If you have any PCI slots available, you could always throw in an Ethernet card, seeing as you don't have one based on that list. a second video card could also be tossed in, but i'm doubting you need it.
http://www.amazon.com/gp/product/B008KEPWMY/ref=oh_details_o01_s00_i00?ie=UTF8&psc=1 I got that card reader(It actually goes nicely with the design of my case). It'll arrive Monday.
yeah the new games are insane for space requirements. I should have plenty of space now though.
I was thinking about maybe getting a nicer keyboard or mouse, but it seems they are a large price for not too much advantage. http://www.amazon.com/ROCCAT-Mechanical-Keyboard-Per-Key-Illumination/dp/B00FB4BUMW is the keyboard I was looking at.
Yeah I'll forget about the sound card for now. At least until I get a nice speaker system.
The ethernet in the motherboard is fine so I don't see a need for an ethernet card(maybe a wireless card though). If I get a second video card I'll be pushing the edges of my PSU and that would be an expensive upgrade to get a new PSU and card.
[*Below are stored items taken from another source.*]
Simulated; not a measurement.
{"formula": "CaFeOSe", "space_group": "Pnma", "property": "refractive index and optical absorption", "method": {"name": "r²SCAN by independent particles, moved to HSE06's gap, without excitons, local fields, phonons or spin–orbit coupling", "program": "dft", "known_error": "We have no test on magnets, and in our tests on 54 other crystals with direct gaps over 1.2 eV, it missed the refractive index measured below the gap by 3% on average."}, "notes": ["The onsets share the error of HSE06's gap. In our tests on 44 magnetic insulators of 3d metals, HSE06 missed the measured gap, mostly an edge of absorption, by 0.7 eV on average, and was usually too wide.", "Coordinates of k are in the reciprocal axes of the conventional cell.", "The remaining notes are on the crystal's structure and ground state.", "r²SCAN can choose the wrong magnetic order, or give one to a crystal that really has none.", "r²SCAN puts the magnetic metals Cr, Fe and Co too low in energy beside many of their compounds, so this crystal's energy above the hull may be too high."], "caution": "Some of these results are doubtful; see the notes after them.", "structure": {"cell": {"a": 5.897, "b": 3.91, "c": 13.034}, "sites": [["Ca", "4c", 0.2467, 0.25, 0.0818], ["Fe", "4c", 0.1137, 0.25, 0.7928], ["O", "4c", 0.2995, 0.25, 0.6751], ["Se", "4c", 0.2432, 0.25, 0.4029]], "relaxed_in": "r²SCAN", "starting_structure": "a calculated one from the Materials Project"}, "values": {"refractive_index_at_long_wavelengths": 2.19, "electronic_permittivity": 4.79, "refractive_index_at_589_nm": 2.28, "refractive_index_at_589_nm_by_polarisation": {"along a": 2.26, "along b": 2.37, "along c": 2.22}, "birefringence_at_long_wavelengths": 0.118, "birefringence_at_589_nm": 0.152, "abbe_number": 15, "onset_of_direct_absorption_at_1_per_μm_eV": 3.1, "onset_above_band_gap_eV": 0.05, "onset_of_direct_absorption_at_10_per_μm_eV": 3.31, "direct_absorption_at_589_nm_per_μm": 0, "efficiency_of_an_ideal_solar_cell_0.5_μm_thick_by_direct_absorption_percent": 3.3}, "measured": ["The measured optical gap is 1.83 eV, taking the gap as indirect, at room temperature, by optical absorption, on a single crystal, taken here to be of the form with space group Pnma (Han et al., arXiv:1606.08000, 2016).", "A measured optical gap includes the effect of vibrations, which usually narrow it, by as much as 1 eV in the widest gaps. The exciton's binding lowers it too, and only some calculations include that. It can lie above a calculated one where the gap is indirect or forbidden, or where it is read from a Tauc plot, which depends on the kind of transition that is assumed."], "ground_state": {"method": "r²SCAN", "program": "dft", "energy_above_hull_meV_per_atom": 45, "magnetic_order": "antiferromagnetic"}, "notes_on_the_results": {"notes": ["Every transition is moved up by 1.75 eV, which makes the least direct gap 3.10 eV, as in HSE06. The band gap in HSE06 is 3.05 eV, and without phonons nothing is absorbed between the two.", "The transition across r²SCAN's least direct gap, at the zone-boundary point k = (0, 0.5, 0.5), is weak: its Kane energy 2|p|²/m is 0.07 eV, as a mean over polarisations (0.00 along a, 0.19 along b and 0.01 along c). Several states lie at each end, and the Kane energy is summed over those at one end. The first transition at that point whose mean Kane energy is 1 eV or more lies 1.89 eV higher.", "The polarisations' onsets lie close together: their spread, from where one reaches 1 per μm to where all do, is 0.08 eV.", "Up to 10 eV, the mean ε₂, smoothed, has peaks of 1.5 at 3.4 eV, 1.7 at 3.8 eV, 6.2 at 6.7 eV and 5.8 at 8.8 eV.", "Sunlight (AM1.5G) offers 1.6 mA/cm² above the band gap of 3.05 eV, of which a film 500 nm thick on a mirror, with no reflection at its front, absorbs 1.3 by direct transitions. With only the radiative loss of a perfect absorber with that gap, a film's efficiency would be 3.3%. That is as uncertain as the absorption near the edge.", "The shift exceeds the gap that it corrects, so the strength of the absorption near the edge is uncertain. Where that absorption is strong, the index is uncertain too, even at long wavelengths. In a magnet one shift for all transitions is crude, and those within an ion's own shell, which colour many such crystals, are missing.", "The remaining notes are on the crystal's structure and ground state.", "Without a U, the gap in r²SCAN of a compound with moments on an open d shell can be several times too narrow."]}, "run_times": {"this_property": ["HSE06 single point with band energies (16 atoms, 24 k-points, bands at 6 k-points, spin-polarised): 1.9 min on 16 vCPUs (AMD EPYC).", "r²SCAN single point with independent-particle optics, 2 runs (16 atoms, 140 k-points, spin-polarised): 77 s (1 k-point for the optics, 63 empty bands) and 12 min (99 empty bands) on 16 vCPUs (AMD EPYC).", "Together these used 4.0 vCPU-hours."]}}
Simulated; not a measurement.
{"formula": "Ba2AgAs3", "space_group": "Fmmm", "property": "orbital make-up of the electronic states", "method": {"name": "r²SCAN+rVV10, with Löwdin's projections of the states", "program": "our DFT code", "known_error": "In our tests on 61 crystals, our DFT code and VASP agreed within 0.05 eV on a centre and 1 point on a share nine times in ten, but another choice of orbitals often changes a share by 10 to 60% of itself, and typically moves a centre by 0.1 eV, or by 0.3 for an early metal's d and 0.7 for a metal's p."}, "notes": ["Our DFT code projects the states on free atoms' orbitals, made orthogonal by Löwdin's method, and our own script averages over energy, so counts and shares are approximate.", "A shell's centre is the mean energy of the middle 80% of its filled states, over all its element's atoms, and its marks are the means around their 10% and 90% points. Its count includes its share of the bonds, so a formally empty shell has one too.", "Energies are from the Fermi level, and states are counted down to −12 eV, or −17 for Ba 5p, As 4s and As 4p. A shell may have gaps between its marks, so its centre is a mean and needn't be a level. Weight in a distant band can pull a mark far out, and the centre too.", "Densities of states are of both spins, and are converged to about 5%, except beside narrow peaks and in dips. Those at the Fermi level are averaged over about 0.1 eV, so beside a steep edge they take in its tail.", "The rest of the states lies in shells that aren't named, such as most elements' outer s, or in no orbital, as between the atoms. Most metals' empty p shells aren't projected on, so their neighbours' counts and shares take in part of that weight.", "The empty d shell of Ba is projected on for the shares, and not for the counts.", "The d shell of Ba is wide enough to take in part of the neighbours' states, so its weight at the Fermi level can be too high.", "These states are calculated without spin–orbit coupling, which would split Ba 5p."], "structure": {"cell": {"a": 9.283, "b": 9.672, "c": 15.063}, "sites": [["Ba", "8f", 0.25, 0.25, 0.25], ["Ba", "8g", 0.2357, 0, 0], ["Ag", "8i", 0, 0, 0.3269], ["As", "8i", 0, 0, 0.1592], ["As", "16m", 0, 0.2248, 0.4169]], "relaxed_in": "r²SCAN+rVV10", "starting_structure": "a calculated one from the Alexandria database"}, "values": {"filled_shells": {"Ba 5p": {"electrons_per_atom": 6.0, "centre_eV": -13.72, "lower_mark_eV": -14.1, "upper_mark_eV": -12.9}, "Ag 4d": {"electrons_per_atom": 9.8, "centre_eV": -5.37, "lower_mark_eV": -5.8, "upper_mark_eV": -4.3}, "As 4s": {"electrons_per_atom": 1.8, "centre_eV": -10.74, "lower_mark_eV": -12.9, "upper_mark_eV": -6.5}, "As 4p": {"electrons_per_atom": 4.1, "centre_eV": -2.69, "lower_mark_eV": -6.4, "upper_mark_eV": -0.7}}, "states_at_the_fermi_level_per_eV_per_atom": 0.28, "mean_states_per_eV_per_atom_in_ranges_from_the_fermi_level": {"−1.5 to 0 eV": 0.42, "−0.3 to 0 eV": 0.31, "0 to 0.3 eV": 0.29, "0 to 1.5 eV": 0.38}, "shares_at_the_fermi_level_percent": {"As 4p": 63, "Ba 5d": 19, "As 4s": 8, "Ag 4d": 2, "the rest": 9}, "states_at_the_fermi_level_per_eV_per_atom_of_its_element": {"Ba 5d": 0.16, "Ag 4d": 0.029, "As 4s": 0.043, "As 4p": 0.36}}, "ground_state": {"method": "r²SCAN+rVV10", "program": "our DFT code", "energy_above_hull_meV_per_atom": 96, "magnetic_order": "none"}, "notes_on_the_results": {"notes": ["Within 1.5 eV of the Fermi level the density of states, per eV and atom and averaged over about 0.1 eV, is highest (0.55) at −1.15 eV. Within 1.5 eV of the Fermi level it is lowest (0.17) at +0.50 eV."]}, "run_times": {"this_property": ["Our DFT code, r²SCAN+rVV10 single point with density of states, 2 runs (12 atoms, 6×6×6 k-mesh, 11×11×11 k-mesh for the density of states): 33 s to 2.0 min each on 16 vCPUs.", "Of these, the runs added for the analysis of the shells (methods run: r²SCAN+rVV10) used 8.8 vCPU-minutes.", "Of these, the runs added for the analysis of the Fermi level (methods run: r²SCAN+rVV10) used 31 vCPU-minutes.", "A calculation may also rest on runs that weren't added for it."]}}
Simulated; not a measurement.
{"formula": "CdFe(SO4)2", "space_group": "C2/m", "property": "relaxed structure and formation energy", "method": {"name": "r²SCAN+U (U = 2.5 eV on Fe)", "program": "dft", "known_error": "On oxides and halides with a U in our tests, it missed measured formation enthalpies by 0.03 eV per atom and volumes by 1% on average. Its competing phases and elements may have used any of our builds. Put on one zero, their energies agreed within 0.13 meV per atom in nine of ten, but about one magnetic run in fifty ended in another state."}, "notes": ["A learned potential took the relaxation's first steps, and DFT finished it. No distortion of lower symmetry was looked for, except any that an order of spins or orbitals brings, so the crystal may be unstable against one.", "The hull is built from a list of measured and predicted phases of these elements, in the same method. Most of those were relaxed by a learned potential and then loosely by DFT, which in a few left the potential's cell as it was.", "The energies of the metals with a U, and of O₂, F₂ and Cl₂, each have a shift that is fitted to measured formation enthalpies.", "A label such as O1 counts that element's sites, in the structure's order.", "Through its 6 O, Cd shares edges with 2 Fe, and corners with 6 S. Through its 6 O, Fe shares edges with 2 Cd, and corners with 6 S. Through its 4 O, S shares corners with 3 Cd and 3 Fe.", "The formation energy is relative to hcp Cd, Fe's fitted energy, orthorhombic S₈ and O₂'s fitted energy.", "Our list of phases has no other structure of this formula, so none was compared.", "Its gap is called direct or indirect in the zone of the magnetic cell, which is twice as large as the crystal's primitive cell and folds its bands.", "In our tests on oxides, the gap in r²SCAN with a U missed measured ones by 0.5 eV on average, and was about as often too wide as too narrow.", "r²SCAN+U can choose the wrong magnetic order, or give one to a crystal that really has none."], "caution": "Some of these results are doubtful; see the notes after them.", "values": {"formation_energy_eV_per_atom": -1.639, "energy_above_hull_meV_per_atom": 0, "band_gap_eV": 3.09, "gap_is_direct": false, "least_direct_gap_eV": 3.12, "density_g_per_cm3": 4.04, "volume_Å3_per_atom": 12.36, "magnetic_order": "antiferromagnetic", "kind_of_order_is_decided_in_this_method": true, "net_moment_μB_per_formula_unit": 0.0, "dimensions_of_bonding": 3, "is_polar": false, "nearest_neighbours_Å": {"S–O": 1.46, "Fe–O": 2.03, "Cd–O": 2.25}, "neighbours": {"Cd": "6 O (2 at 2.25 and 4 at 2.34 Å) [CdO₆ octahedron, angles 76 to 104°]", "Fe": "6 O (2 at 2.03 and 4 at 2.19 Å) [FeO₆ octahedron, angles 82 to 98°]", "S": "4 O (2 at 1.46 and 2 at 1.50 Å)", "O1": "1 S at 1.46 Å and 1 Fe at 2.03 Å (S–O–Fe 139°)", "O2": "1 S at 1.46 Å and 1 Cd at 2.25 Å (S–O–Cd 134°)", "O3": "1 S at 1.50 Å, 1 Fe at 2.19 Å and 1 Cd at 2.34 Å"}, "shortest_distances_of_other_pairs_Å": {"Cd–Fe": 3.45}, "lowest_mixture_of_other_formulas": [{"formula": "CdSO4", "space_group": "Pmn2_1", "share_of_atoms": 0.5, "formation_energy_eV_per_atom": -1.632, "structure_is_from": "the Materials Project"}, {"formula": "FeSO4", "space_group": "Cmcm", "share_of_atoms": 0.5, "formation_energy_eV_per_atom": -1.642, "structure_is_from": "the Materials Project"}], "energy_above_that_mixture_meV_per_atom": -2}, "structure": {"cell": {"a": 8.109, "b": 5.299, "c": 6.904, "beta": 91.59}, "sites": [["Cd", "2a", 0, 0, 0], ["Fe", "2c", 0, 0, 0.5], ["S", "4i", 0.3549, 0, 0.7408], ["O", "4i", 0.2454, 0, 0.5687], ["O", "4i", 0.2685, 0, 0.9241], ["O", "8j", 0.0377, 0.2701, 0.2649]], "relaxed_in": "r²SCAN+U (U = 2.5 eV on Fe)", "before_relaxation": {"source": "a calculated one, made by putting other elements into a structure from the Materials Project or the Crystallography Open Database and relaxing it with the learned potential PET-OMat", "space_group": "C2/m", "cell": {"a": 8.283, "b": 5.332, "c": 7.041, "beta": 91.06}, "sites": [["Cd", "2a", 0, 0, 0], ["Fe", "2c", 0, 0, 0.5], ["S", "4i", 0.3505, 0, 0.7419], ["O", "4i", 0.2424, 0, 0.5738], ["O", "4i", 0.2658, 0, 0.9241], ["O", "8j", 0.043, 0.2702, 0.2649]]}}, "notes_on_the_results": {"notes": ["Occupations of the d shells' natural orbitals, out of 1 for each spin, with U = 2.5 eV on Fe: Fe, majority 1.00 × 3, 0.99 × 2 and minority 0.99, 0.10, 0.07, 0.03 × 2.", "The electrons with a U may settle in several states, and this is the lowest that a search found in this cell."]}, "run_times": {"relaxation_and_ground_state": ["The learned potential PET-OMat, first guess at the structure, which DFT may not use (12 atoms): 8 s on 4 vCPUs (AMD EPYC).", "r²SCAN+U single point, 14 runs: from 3 s (12 atoms, 60 k-points, light settings) to 30 s (24 atoms, 24 k-points, spin-polarised, light settings) on 4 vCPUs, summing to 3.1 min.", "r²SCAN+U single point, 4 runs (spin-polarised): from 6 s (24 atoms, 48 k-points, light settings) to 44 s (24 atoms, 144 k-points) on 16 vCPUs, summing to 77 s.", "r²SCAN+U search for the lowest filling of the orbitals, 2 runs (spin-polarised, light settings): 30 s (12 atoms, 18 k-points) and 32 s (24 atoms, 12 k-points) on 4 vCPUs (Intel Xeon Platinum 8488C).", "r²SCAN+U relaxation (12 atoms, 60 k-points, spin-polarised, 7 steps): 33 s on 4 vCPUs (Intel Xeon Platinum 8488C).", "r²SCAN+U single point with band energies, 2 runs (24 atoms, 144 k-points, spin-polarised): 4 s (bands at 29 k-points) and 4 s (bands at 134 k-points) on one H100 GPU.", "Together these used 40 vCPU-minutes and 8 s of an H100."]}}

Honestly I don't think there is much else for me to do right now. Eventually I might decide to get some of the stuff, but none of it is really worth it for now I think.
That keyboard is a mechanical switch keyboard, which while nice are more of an acquired taste. You can get nicer keyboards for cheaper. That said I'd say mice are more important for gaming, most USB keyboards are good enough. You'll notice more of an improvement with a mouse such as http://gaming.logitech.com/en-us/product/g400s-optical-gaming-mouse and for keyboards I'd try out a minor upgrade and go from there, no point in spending >$100 unless you know you will actually see a difference.
I'm pretty fine with my keyboard(same kind of switches as that one) so I'll leave that for now. Still not sure about a mouse though. How big an upgrade are they usually?
As long as you have a mouse that is comfortable, accurate, and has a working scrollbar, I think there's not a lot more you can get from a mouse. Maybe side buttons, if you care about that sort of thing, but I'd say that's about it.